WHAT YOU SHOULD DO = According to the passage on cyberbullying and social skills, which four social skills did the study examine?

(Beginning of READING PASSAGE)

In summary, there is a great deal of literature describing the characteristics that distinguish between bully and victim, particularly in terms of social skill deficiencies and social adaptability [5,6,44,45]. It seems that the characteristics that describe victims in FtF situations either dissipate or are mitigated in cyberspace, enabling an extroverted and “true self” to emerge, one capable of self-defense. While this suggests a logical connection between cyberbullying and deficient social skills, there has been little research on this subject. The current study seeks to address the following question: What differences can be found between the social skills of adolescents involved in cyberbullying (as bullies, victims, bystanders) and the social skills of adolescents who interact in cyberspace but are not involved in cyberbullying? The social skills examined were cooperation, assertion, empathy, and self-control.
An additional purpose was to search for differences in social skills according to the gender and age of adolescents involved in cyberbullying and those who are not.
The research hypotheses were as follows:
1) Girls will report being victims of cyberbullying more than will boys, while boys will report being bullies in cyberbullying situations more than will girls.
2) Junior high school students will report being involved in cyberbullying more than will high school students.
3) Social skills will be lower among adolescents involved in cyberbullying than among those who are not.
The sample included 521 Israeli adolescents, 221 boys (42.4%) and 300 girls (57.6%), aged 13 to 18 years (M = 15.16 years, SD = 1.36). Of the participants, 323 were junior high school students (62.0%) and 198 were high school students (38.0%). Most came from intact families (n = 391, 75.0%) ("Living with both parents"), and others mainly had separated/divorced parents (n = 100, 19.2%). Of the participants, 227 were the oldest children in their families (44.4%), and 162 were the youngest (31.7%).
Measurement of cyberbullying
The youths completed a questionnaire on cyberbullying that included two-sections: personal data and cyberbullying.
The personal data section
The first part of the questionnaire, which gathers participants’ personal data, served for the examination of some the study’s independent variables: gender and grade level.

(End of READING PASSAGE)
(Beginning of DATASET)

Relaxed structures: Fm-3m Fe3Si(110) on P21/m Bi2In4S9(001)

2 cells of Fe3Si(110) on 1 of Bi2In4S9(001), with [1-10] along [010]; the film is strained by −0.8% and −1.0% in the plane and +1.0% along its normal. The learned potential PET-MAD placed the film on the substrate, for up to three pairs of terminations. DFT then relaxed up to 6 Å on each side of the interface, with the rest of the substrate held and the rest of the film rigid, and the same atoms of each slab alone.

The interface (8 Bi, 36 Fe, 16 In, 36 S and 12 Si atoms), relaxed in r2SCAN+rVV10:
108
Lattice="3.9248 0 0 0 11.127 0 0 0 57.6" pbc="T T F"
S 2.934 2.212 7.084
S 0.987 8.761 7.599
In 0.974 3.622 7.966
S 2.939 5.414 8.382
Bi 0.988 0.069 8.499
In 2.947 7.975 9.2
S 2.95 10.498 10.158
S 0.979 2.996 10.442
S 0.984 7.207 10.748
In 2.941 4.548 10.827
Bi 0.981 10.96 12.873
S 2.944 1.674 13.218
S 2.944 5.205 13.204
In 0.981 6.854 13.246
S 2.944 8.853 13.596
S 0.981 10.969 15.461
In 2.944 1.841 15.811
S 0.981 7.021 15.839
S 0.981 3.49 15.853
Bi 2.944 8.863 16.184
In 0.981 4.766 17.938
S 2.944 0.719 18.057
S 2.944 6.057 18.727
S 0.981 9.226 19.58
In 0.981 0.733 19.664
S 0.981 3.285 20.052
In 2.944 4.758 21.076
Bi 2.944 8.914 21.381
S 2.944 0.433 21.556
S 0.981 6.323 21.898
S 2.944 3.588 23.357
S 0.981 9.478 23.699
Bi 0.981 0.997 23.874
In 0.981 5.153 24.18
S 2.944 6.626 25.204
In 2.944 9.178 25.592
S 2.944 0.685 25.675
S 0.981 3.854 26.528
S 0.981 9.192 27.198
In 2.944 5.145 27.317
Bi 0.981 1.049 29.071
S 2.944 2.89 29.417
S 2.944 6.421 29.402
In 0.981 8.07 29.444
S 2.944 10.069 29.794
S 0.981 1.058 31.66
In 2.944 3.057 32.01
S 0.981 8.237 32.037
S 0.981 4.706 32.052
Bi 2.944 10.078 32.382
In 0.996 6.229 33.971
S 2.982 1.858 34.239
S 2.96 7.216 34.965
S 1.02 10.356 35.646
In 1.032 1.709 35.796
S 0.95 4.252 36.173
Bi 2.961 9.571 37.408
In 2.929 4.389 37.717
S 2.656 1.501 38.147
S 2.441 6.929 38.39
Fe 2.69 11.062 39.803
Fe 0.728 1.424 39.923
Fe 2.686 2.907 39.936
Fe 0.682 6.929 40.043
Fe 2.669 5.461 40.081
Fe 2.672 8.376 40.067
Si 0.723 9.738 40.163
Si 0.723 4.181 40.272
Fe 0.716 0.06 41.99
Si 2.678 1.381 41.962
Fe 0.716 2.714 42.037
Si 2.675 6.966 42.037
Fe 2.677 9.781 42.005
Fe 2.679 4.149 42.1
Fe 0.713 5.605 42.093
Fe 0.714 8.331 42.054
Fe 0.718 1.38 44.037
Fe 2.68 2.765 44.042
Si 0.719 4.156 44.019
Fe 2.68 5.562 44.043
Fe 2.68 8.386 44.014
Si 0.717 9.764 43.994
Fe 2.68 11.126 44.021
Fe 0.717 6.975 44.058
Fe 0.721 0.005 46.028
Si 2.683 1.395 46.028
Fe 0.721 2.786 46.028
Fe 2.683 4.177 46.028
Fe 0.721 5.568 46.028
Si 2.683 6.959 46.028
Fe 0.721 8.35 46.028
Fe 2.683 9.741 46.028
Fe 2.683 0.005 48.031
Fe 0.721 1.395 48.031
Fe 2.683 2.786 48.031
Si 0.721 4.177 48.031
Fe 2.683 5.568 48.031
Fe 0.721 6.959 48.031
Fe 2.683 8.35 48.031
Si 0.721 9.741 48.031
Fe 0.721 0.005 50.034
Si 2.683 1.395 50.034
Fe 0.721 2.786 50.034
Fe 2.683 4.177 50.034
Fe 0.721 5.568 50.034
Si 2.683 6.959 50.034
Fe 0.721 8.35 50.034
Fe 2.683 9.741 50.034

The strained slab of Fm-3m Fe3Si(110) alone (36 Fe and 12 Si atoms), relaxed in r2SCAN+rVV10:
48
Lattice="3.9248 0 0 0 11.127 0 0 0 23.04" pbc="T T F"
Fe 2.802 2.587 6.435
Fe 2.802 5.322 6.436
Fe 2.802 8.15 6.435
Fe 2.802 10.885 6.436
Si 0.84 3.954 6.527
Si 0.84 9.518 6.527
Fe 0.84 1.173 6.58
Fe 0.84 6.736 6.58
Si 2.802 1.173 8.517
Fe 0.84 2.555 8.511
Fe 2.802 3.954 8.518
Fe 0.84 5.353 8.511
Si 2.802 6.736 8.517
Fe 0.84 8.119 8.511
Fe 2.802 9.518 8.518
Fe 0.84 10.917 8.511
Fe 0.84 1.173 10.521
Fe 2.802 2.568 10.515
Si 0.84 3.954 10.498
Fe 2.802 5.341 10.515
Fe 0.84 6.736 10.521
Fe 2.802 8.131 10.515
Si 0.84 9.518 10.498
Fe 2.802 10.904 10.515
Si 2.802 1.173 12.521
Fe 0.84 2.563 12.521
Fe 2.802 3.954 12.521
Fe 0.84 5.345 12.521
Si 2.802 6.736 12.521
Fe 0.84 8.127 12.521
Fe 2.802 9.518 12.521
Fe 0.84 10.909 12.521
Fe 0.84 1.173 14.524
Fe 2.802 2.563 14.524
Si 0.84 3.954 14.524
Fe 2.802 5.345 14.524
Fe 0.84 6.736 14.524
Fe 2.802 8.127 14.524
Si 0.84 9.518 14.524
Fe 2.802 10.909 14.524
Si 2.802 1.173 16.527
Fe 0.84 2.563 16.527
Fe 2.802 3.954 16.527
Fe 0.84 5.345 16.527
Si 2.802 6.736 16.527
Fe 0.84 8.127 16.527
Fe 2.802 9.518 16.527
Fe 0.84 10.909 16.527

The interface (8 Bi, 36 Fe, 16 In, 36 S and 12 Si atoms), relaxed in r2SCAN+rVV10:
108
Lattice="3.9248 0 0 0 11.127 0 0 0 57.6" pbc="T T F"
S 2.253 0.038 7.218
S 3.44 3.932 7.64
In 1.527 2.415 7.664
In 0.333 10.594 8.867
S 0.827 8.088 8.976
S 0.979 1.736 10.009
In 3.086 3.481 10.485
Bi 2.799 7.756 10.819
S 2.897 10.298 11.052
S 1.104 5.033 11.176
S 2.944 2.372 12.793
S 0.981 8.262 13.135
Bi 0.981 10.908 13.31
In 0.981 3.938 13.616
S 2.944 5.41 14.64
In 2.944 7.962 15.027
S 2.944 10.596 15.111
S 0.981 2.639 15.964
S 0.981 7.976 16.634
In 2.944 3.929 16.753
Bi 0.981 10.96 18.507
S 2.944 5.205 18.838
S 2.944 1.674 18.853
In 0.981 6.854 18.88
S 2.944 8.853 19.23
S 0.981 10.969 21.096
In 2.944 1.841 21.445
S 0.981 3.49 21.488
S 0.981 7.021 21.473
Bi 2.944 8.863 21.818
In 0.981 4.766 23.572
S 2.944 0.719 23.691
S 2.944 6.057 24.361
S 0.981 9.226 25.214
In 0.981 0.733 25.298
S 0.981 3.285 25.686
In 2.944 4.758 26.71
Bi 2.944 8.914 27.015
S 2.944 0.433 27.19
S 0.981 6.323 27.532
S 2.944 3.588 28.991
S 0.981 9.478 29.333
Bi 0.981 0.997 29.508
In 0.981 5.153 29.814
S 2.944 6.626 30.838
In 2.944 9.178 31.226
S 2.944 0.685 31.309
S 0.981 3.854 32.163
S 0.981 9.192 32.833
In 2.944 5.145 32.952
Bi 0.885 0.98 33.958
S 2.841 2.751 34.812
S 3.046 6.432 34.991
In 1.135 8.132 35.241
S 2.826 10.627 35.443
In 2.76 1.478 37.051
Bi 3.554 8.206 37.999
S 0.788 2.639 38.134
S 0.584 5.583 38.633
S 0.641 10.796 38.635
Fe 0.535 1.366 40.166
Fe 0.527 3.945 40.187
Fe 2.479 5.425 40.299
Fe 2.487 10.996 40.331
Fe 0.506 6.921 40.363
Fe 0.507 9.509 40.392
Si 2.499 2.654 40.621
Si 2.447 8.203 40.662
Si 0.497 5.422 42.345
Fe 2.46 1.203 42.377
Fe 0.506 2.65 42.352
Fe 2.46 4.102 42.381
Fe 2.456 6.758 42.427
Fe 0.489 8.207 42.448
Fe 2.457 9.659 42.428
Si 0.498 11.015 42.351
Fe 0.479 1.276 44.373
Si 2.44 2.648 44.35
Fe 0.48 4.023 44.372
Fe 2.443 5.418 44.41
Fe 0.48 6.814 44.395
Si 2.442 8.209 44.376
Fe 0.48 9.607 44.392
Fe 2.442 11.005 44.407
Fe 2.442 1.257 46.38
Fe 0.479 2.648 46.38
Fe 2.442 4.039 46.38
Si 0.479 5.43 46.38
Fe 2.442 6.821 46.38
Fe 0.479 8.212 46.38
Fe 2.442 9.603 46.38
Si 0.479 10.994 46.38
Fe 0.479 1.257 48.383
Si 2.442 2.648 48.383
Fe 0.479 4.039 48.383
Fe 2.442 5.43 48.383
Fe 0.479 6.821 48.383
Si 2.442 8.212 48.383
Fe 0.479 9.603 48.383
Fe 2.442 10.994 48.383
Fe 2.442 1.257 50.386
Fe 0.479 2.648 50.386
Fe 2.442 4.039 50.386
Si 0.479 5.43 50.386
Fe 2.442 6.821 50.386
Fe 0.479 8.212 50.386
Fe 2.442 9.603 50.386
Si 0.479 10.994 50.386

The interface (8 Bi, 36 Fe, 16 In, 36 S and 12 Si atoms), relaxed in r2SCAN+rVV10:
108
Lattice="3.9248 0 0 0 11.127 0 0 0 60.48" pbc="T T F"
Bi 0.971 10.991 6.688
S 2.934 1.51 7.05
S 0.973 10.216 9.053
In 2.935 0.742 9.954
S 0.974 2.454 9.976
In 0.979 3.542 12.146
S 2.941 10.638 12.113
S 2.941 4.879 12.811
S 0.98 8.017 13.727
In 0.979 10.613 13.74
S 0.981 2.07 14.174
In 2.944 3.542 15.198
Bi 2.944 7.698 15.504
S 2.944 10.344 15.679
S 0.981 5.108 16.021
S 2.944 2.372 17.479
S 0.981 8.262 17.822
Bi 0.981 10.908 17.997
In 0.981 3.938 18.302
S 2.944 5.41 19.326
In 2.944 7.962 19.714
S 2.944 10.596 19.798
S 0.981 2.639 20.651
S 0.981 7.976 21.321
In 2.944 3.929 21.44
Bi 0.981 10.96 23.194
S 2.944 1.674 23.539
S 2.944 5.205 23.524
In 0.981 6.854 23.567
S 2.944 8.853 23.916
S 0.981 10.969 25.782
In 2.944 1.841 26.132
S 0.981 3.49 26.174
S 0.981 7.021 26.159
Bi 2.944 8.863 26.505
In 0.981 4.766 28.259
S 2.944 0.719 28.378
S 2.944 6.057 29.048
S 0.981 9.226 29.901
In 0.981 0.733 29.985
S 0.981 3.285 30.372
In 2.944 4.758 31.397
Bi 2.944 8.914 31.702
S 2.944 0.433 31.877
S 0.981 6.323 32.219
S 2.944 3.588 33.678
S 0.981 9.478 34.02
Bi 0.981 0.997 34.195
In 0.981 5.153 34.501
S 2.945 6.705 35.466
S 2.943 0.708 35.981
In 2.944 9.262 35.996
S 1.002 3.785 36.818
In 2.966 5.143 37.418
S 0.976 9.309 37.696
S 2.958 6.176 39.595
In 0.943 7.777 39.624
Bi 1.256 0.302 41.551
S 1.992 8.487 41.799
S 1.232 5.312 42.164
Fe 1.367 7.041 43.555
Fe 1.348 9.668 43.632
Fe 3.288 5.473 43.73
Fe 3.307 0.025 43.778
Fe 1.344 1.455 43.837
Fe 1.34 3.941 43.823
Si 3.303 2.687 43.92
Si 3.342 8.348 44
Si 1.36 5.535 45.734
Fe 1.367 8.311 45.749
Si 1.359 11.07 45.734
Fe 3.32 4.154 45.809
Fe 3.324 6.867 45.76
Fe 3.325 9.753 45.805
Fe 3.32 1.314 45.851
Fe 1.355 2.737 45.875
Fe 1.363 1.341 47.8
Si 3.326 2.745 47.796
Fe 1.363 4.146 47.793
Fe 3.326 5.534 47.795
Fe 1.364 6.922 47.769
Si 3.328 8.299 47.757
Fe 1.364 9.678 47.768
Fe 3.326 11.075 47.819
Fe 3.328 1.35 49.786
Fe 1.366 2.741 49.786
Fe 3.328 4.132 49.786
Si 1.366 5.523 49.786
Fe 3.328 6.914 49.786
Fe 1.366 8.304 49.786
Fe 3.328 9.695 49.786
Si 1.366 11.086 49.786
Fe 1.366 1.35 51.789
Si 3.328 2.741 51.789
Fe 1.366 4.132 51.789
Fe 3.328 5.523 51.789
Fe 1.366 6.914 51.789
Si 3.328 8.304 51.789
Fe 1.366 9.695 51.789
Fe 3.328 11.086 51.789
Fe 3.328 1.35 53.792
Fe 1.366 2.741 53.792
Fe 3.328 4.132 53.792
Si 1.366 5.523 53.792
Fe 3.328 6.914 53.792
Fe 1.366 8.304 53.792
Fe 3.328 9.695 53.792
Si 1.366 11.086 53.792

(End of DATASET)

EXPECTED ANSWER = Cooperation, assertion, empathy, and self-control.